Zoltán Kovács, official spokesman for the office of Hungarian Prime Minister Viktor Orbán, claims the “rigged media” turned his prime minister “into a racist overnight” by deliberately misrepresenting his recent comments on ethnicity.
During his speech, Prime Minister Orbán clarified his recently reported comments on the importance of preserving Hungary’s “ethnic homogeneity” by saying, “Of course, we Hungarians are heterogeneous … even if you read the names [in this room], you’d have everything from Bunjevci to Swabian [a reference to ethnic groups in the region]”.
“[T]his is a colourfulness within certain limits, [but] we are all from one civilisation … Of course, as we learned from St. Stephen, we welcome everyone.”
By mischaracterising this as a call for a monoracial society along National Socialist lines, says Kovács, the “liberal media” provide “a perfect example of quoting out of context to deliberately twist the meaning and swindle the reader”. He added that “many of the journalists who ran with that distorted version of events never heard or read the speech”.
Kovács asserts that “the loud, ideologically-driven press simply don’t have ears to hear the real meaning of a statement and refuse to report the full picture. Instead, these journalists with an agenda quote out of context and crop the photo” – a reference to a previous incident of media distortion from 2015.

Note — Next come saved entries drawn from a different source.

Relaxed structures: Y3CuAl3Si2

Films of Y3CuAl3Si2 with (10-10) faces were cut to different thicknesses. Each has the bulk's composition, and bare surfaces. Indices refer to the conventional cell of the ordered crystal (P-62m). The in-plane lattice was held at the bulk's, and all atoms relaxed.

Y3CuAl3Si2 (P-62m), relaxed in r2SCAN:
{"group": "P-62m", "cell": {"a": 6.907, "c": 4.172}, "sites": [["Al", "3g", 0, 0.7645, 0.5], ["Cu", "1a", 0, 0, 0], ["Si", "2d", "1/3", "2/3", 0.5], ["Y", "3f", 0, 0.4062, 0]]}

Y3CuAl3Si2 (P-62m), relaxed in PBEsol:
{"group": "P-62m", "cell": {"a": 6.856, "c": 4.133}, "sites": [["Al", "3g", 0, 0.763, 0.5], ["Cu", "1a", 0, 0, 0], ["Si", "2d", "1/3", "2/3", 0.5], ["Y", "3f", 0, 0.4068, 0]]}

Y3CuAl3Si2 (P-62m), relaxed in r2SCAN+SOC:
{"group": "P-62m", "cell": {"a": 6.908, "c": 4.17}, "sites": [["Al", "3g", 0, 0.7645, 0.5], ["Cu", "1a", 0, 0, 0], ["Si", "2d", "1/3", "2/3", 0.5], ["Y", "3f", 0, 0.4061, 0]]}

The (10-10) surface of Y3CuAl3Si2 (P-62m), 5.9 Å film, relaxed in r2SCAN:
9
Lattice="6.9074 0 0 0 4.1715 0 0 0 17.8322" pbc="T T F"
Y 4.918 0 6.497
Si 6.835 2.086 6.906
Al 2.614 2.086 7.537
Y 0.629 0 8.916
Cu 3.481 0 8.916
Al 5.147 2.086 8.916
Al 2.614 2.086 10.295
Si 6.835 2.086 10.926
Y 4.918 0 11.335

The (10-10) surface of Y3CuAl3Si2 (P-62m), 5.9 Å film, relaxed in PBEsol:
9
Lattice="6.8554 0 0 0 4.1328 0 0 0 17.8322" pbc="T T F"
Y 4.877 0 6.521
Si 6.787 2.066 6.915
Al 2.588 2.066 7.532
Y 0.628 0 8.916
Cu 3.458 0 8.916
Al 5.113 2.066 8.916
Al 2.588 2.066 10.3
Si 6.787 2.066 10.917
Y 4.877 0 11.311

The (10-10) surface of Y3CuAl3Si2 (P-62m), 5.9 Å film, relaxed in r2SCAN+SOC:
9
Lattice="6.9082 0 0 0 4.1704 0 0 0 17.8322" pbc="T T F"
Y 4.918 0 6.497
Si 6.836 2.085 6.906
Al 2.614 2.085 7.537
Y 0.63 0 8.916
Cu 3.482 0 8.916
Al 5.148 2.085 8.916
Al 2.614 2.085 10.295
Si 6.836 2.085 10.926
Y 4.918 0 11.335

The (10-10) surface of Y3CuAl3Si2 (P-62m), 11.9 Å film, relaxed in r2SCAN:
18
Lattice="6.9074 0 0 0 4.1715 0 0 0 23.7748" pbc="T T F"
Y 4.848 0 6.51
Si 6.777 2.086 6.919
Al 2.615 2.086 7.521
Y 0.658 0 8.839
Al 5.129 2.086 8.92
Cu 3.477 0 8.957
Al 2.661 2.086 10.292
Si 0.017 2.086 10.878
Y 4.901 0 11.37
Y 1.447 0 12.404
Si 3.471 2.086 12.896
Al 6.115 2.086 13.483
Cu 0.023 0 14.817
Y 4.112 0 14.936
Al 1.676 2.086 14.855
Al 6.068 2.086 16.254
Si 3.323 2.086 16.856
Y 1.394 0 17.265

The (10-10) surface of Y3CuAl3Si2 (P-62m), 11.9 Å film, relaxed in PBEsol:
18
Lattice="6.8554 0 0 0 4.1328 0 0 0 23.7748" pbc="T T F"
Y 4.823 0 6.553
Si 6.739 2.066 6.956
Al 2.589 2.066 7.539
Y 0.649 0 8.877
Al 5.093 2.066 8.94
Cu 3.452 0 8.97
Al 2.633 2.066 10.32
Si 0.013 2.066 10.888
Y 4.86 0 11.368
Y 1.432 0 12.406
Si 3.441 2.066 12.886
Al 6.06 2.066 13.455
Cu 0.024 0 14.805
Al 1.665 2.066 14.835
Y 4.077 0 14.898
Al 6.016 2.066 16.236
Si 3.311 2.066 16.819
Y 1.395 0 17.222

The (10-10) surface of Y3CuAl3Si2 (P-62m), 11.9 Å film, relaxed in r2SCAN+SOC:
18
Lattice="6.9082 0 0 0 4.1704 0 0 0 23.7748" pbc="T T F"
Y 4.848 0 6.511
Si 6.777 2.085 6.918
Al 2.616 2.085 7.522
Y 0.658 0 8.838
Al 5.13 2.085 8.92
Cu 3.477 0 8.959
Al 2.661 2.085 10.293
Si 0.018 2.085 10.879
Y 4.903 0 11.37
Y 1.449 0 12.404
Si 3.472 2.085 12.896
Al 6.115 2.085 13.482
Cu 0.023 0 14.816
Y 4.112 0 14.936
Al 1.676 2.085 14.855
Al 6.07 2.085 16.253
Si 3.323 2.085 16.856
Y 1.394 0 17.264

The (10-10) surface of Y3CuAl3Si2 (P-62m), 17.8 Å film, relaxed in r2SCAN:
27
Lattice="6.9074 0 0 0 4.1715 0 0 0 29.7174" pbc="T T F"
Y 4.835 0 6.496
Si 6.76 2.086 6.9
Al 2.588 2.086 7.514
Y 0.636 0 8.826
Cu 3.449 0 8.929
Al 5.107 2.086 8.897
Al 2.631 2.086 10.282
Si 0.006 2.086 10.875
Y 4.883 0 11.33
Y 1.442 0 12.42
Si 3.495 2.086 12.876
Al 6.142 2.086 13.453
Cu 0.045 0 14.859
Y 4.137 0 14.859
Al 1.665 2.086 14.859
Al 6.142 2.086 16.265
Si 3.495 2.086 16.842
Y 1.442 0 17.297
Y 4.883 0 18.387
Si 0.006 2.086 18.843
Al 2.631 2.086 19.435
Cu 3.449 0 20.789
Al 5.107 2.086 20.82
Y 0.636 0 20.891
Al 2.588 2.086 22.203
Si 6.76 2.086 22.817
Y 4.835 0 23.221

The (10-10) surface of Y3CuAl3Si2 (P-62m), 17.8 Å film, relaxed in PBEsol:
27
Lattice="6.8554 0 0 0 4.1328 0 0 0 29.7174" pbc="T T F"
Y 4.805 0 6.558
Si 6.72 2.066 6.953
Al 2.563 2.066 7.552
Y 0.631 0 8.877
Al 5.075 2.066 8.94
Cu 3.428 0 8.967
Al 2.606 2.066 10.326
Si 0.007 2.066 10.9
Y 4.847 0 11.355
Y 1.429 0 12.437
Si 3.467 2.066 12.888
Al 6.085 2.066 13.454
Cu 0.04 0 14.859
Y 4.098 0 14.859
Al 1.659 2.066 14.859
Al 6.085 2.066 16.264
Si 3.467 2.066 16.829
Y 1.429 0 17.28
Y 4.847 0 18.362
Si 0.007 2.066 18.817
Al 2.606 2.066 19.391
Y 0.631 0 20.84
Cu 3.428 0 20.751
Al 5.075 2.066 20.778
Al 2.563 2.066 22.165
Si 6.72 2.066 22.764
Y 4.805 0 23.159

The (10-10) surface of Y3CuAl3Si2 (P-62m), 17.8 Å film, relaxed in r2SCAN+SOC:
27
Lattice="6.9082 0 0 0 4.1704 0 0 0 29.7174" pbc="T T F"
Y 4.835 0 6.496
Si 6.761 2.085 6.9
Al 2.589 2.085 7.514
Y 0.637 0 8.826
Cu 3.45 0 8.929
Al 5.108 2.085 8.897
Al 2.631 2.085 10.282
Si 0.006 2.085 10.874
Y 4.884 0 11.331
Y 1.442 0 12.42
Si 3.495 2.085 12.875
Al 6.142 2.085 13.453
Cu 0.045 0 14.859
Y 4.138 0 14.859
Al 1.665 2.085 14.859
Al 6.142 2.085 16.264
Si 3.495 2.085 16.842
Y 1.442 0 17.297
Y 4.884 0 18.387
Si 0.006 2.085 18.843
Al 2.631 2.085 19.435
Cu 3.45 0 20.788
Al 5.108 2.085 20.82
Y 0.637 0 20.892
Al 2.589 2.085 22.203
Si 6.761 2.085 22.817
Y 4.835 0 23.221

“Set aside the manipulative editing on the part of the journalist and you know that PM Orbán called for the preservation of ethnic homogeneity according to our ‘colourful’ European tradition and history… That’s a big difference. Too bad the rigged media is so blinded by their own bias that they can’t see the difference or don’t want to.”

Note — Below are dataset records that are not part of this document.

Relaxed crystal structures

CdZnW2N4 (P-3m1), relaxed in r2SCAN+rVV10:
{"group": "P-3m1", "cell": {"a": 2.927, "c": 11.286}, "sites": [["Cd", "1a", 0, 0, 0], ["Zn", "1b", 0, 0, 0.5], ["W", "2d", "1/3", "2/3", 0.7367], ["N", "2d", "1/3", "2/3", 0.1514], ["N", "2d", "1/3", "2/3", 0.3779]]}

CdZnW2N4 (P3m1), relaxed in r2SCAN+rVV10:
{"group": "P3m1", "cell": {"a": 2.937, "c": 11.958}, "sites": [["W", "1a", 0, 0, 0], ["W", "1a", 0, 0, 0.5272], ["N", "1b", "1/3", "2/3", 0.1055], ["Cd", "1c", "2/3", "1/3", 0.2468], ["N", "1c", "2/3", "1/3", 0.4281], ["N", "1c", "2/3", "1/3", 0.6386], ["Zn", "1b", "1/3", "2/3", 0.7426], ["N", "1b", "1/3", "2/3", 0.8993]]}

CdWN2 (P63mc), no spin, relaxed in r2SCAN+rVV10:
{"group": "P6_3mc", "cell": {"a": 2.954, "c": 12.562}, "sites": [["W", "2a", 0, 0, 0], ["N", "2b", "1/3", "2/3", 0.1008], ["Cd", "2b", "1/3", "2/3", 0.7352], ["N", "2b", "1/3", "2/3", 0.9061]]}

HgCdSn2P4 (I-4), relaxed in r2SCAN+rVV10:
{"group": "I-4", "cell": {"a": 5.9, "c": 11.568}, "sites": [["Cd", "2a", 0, 0, 0], ["Hg", "2c", 0, 0.5, 0.25], ["Sn", "2d", 0, 0.5, 0.75], ["Sn", "2b", 0, 0, 0.5], ["P", "8g", 0.2499, 0.244, 0.3749]]}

The Oxford Dictionary defines “ethnicity” as “the fact or state of belonging to a social group that has a common national or cultural tradition” – an umbrella which could easily encompass a multi-racial society, if not a multi-cultural one.
Given the context provided by Kovács, the Hungarian prime minister’s comments may be understood to reflect similar views on “Hyphenated Americanism” expressed by U.S. President Theodore Roosevelt, whose likeness adorns Mount Rushmore today.
“There is no room in this country for hyphenated Americanism. When I refer to hyphenated Americans, I do not refer to naturalised Americans. Some of the very best Americans I have ever known were naturalised Americans, Americans born abroad. But a hyphenated American is not an American at all,” he said in 1915.
“The one absolutely certain way of bringing this nation to ruin, of preventing all possibility of its continuing to be a nation at all, would be to permit it to become a tangle of squabbling nationalities; an intricate knot of German-Americans, Irish-Americans, English-Americans, French-Americans, Scandinavian-Americans or Italian-Americans, each preserving its separate nationality, each at heart feeling more sympathy with Europeans of that nationality, than with the other citizens of the American Republic.”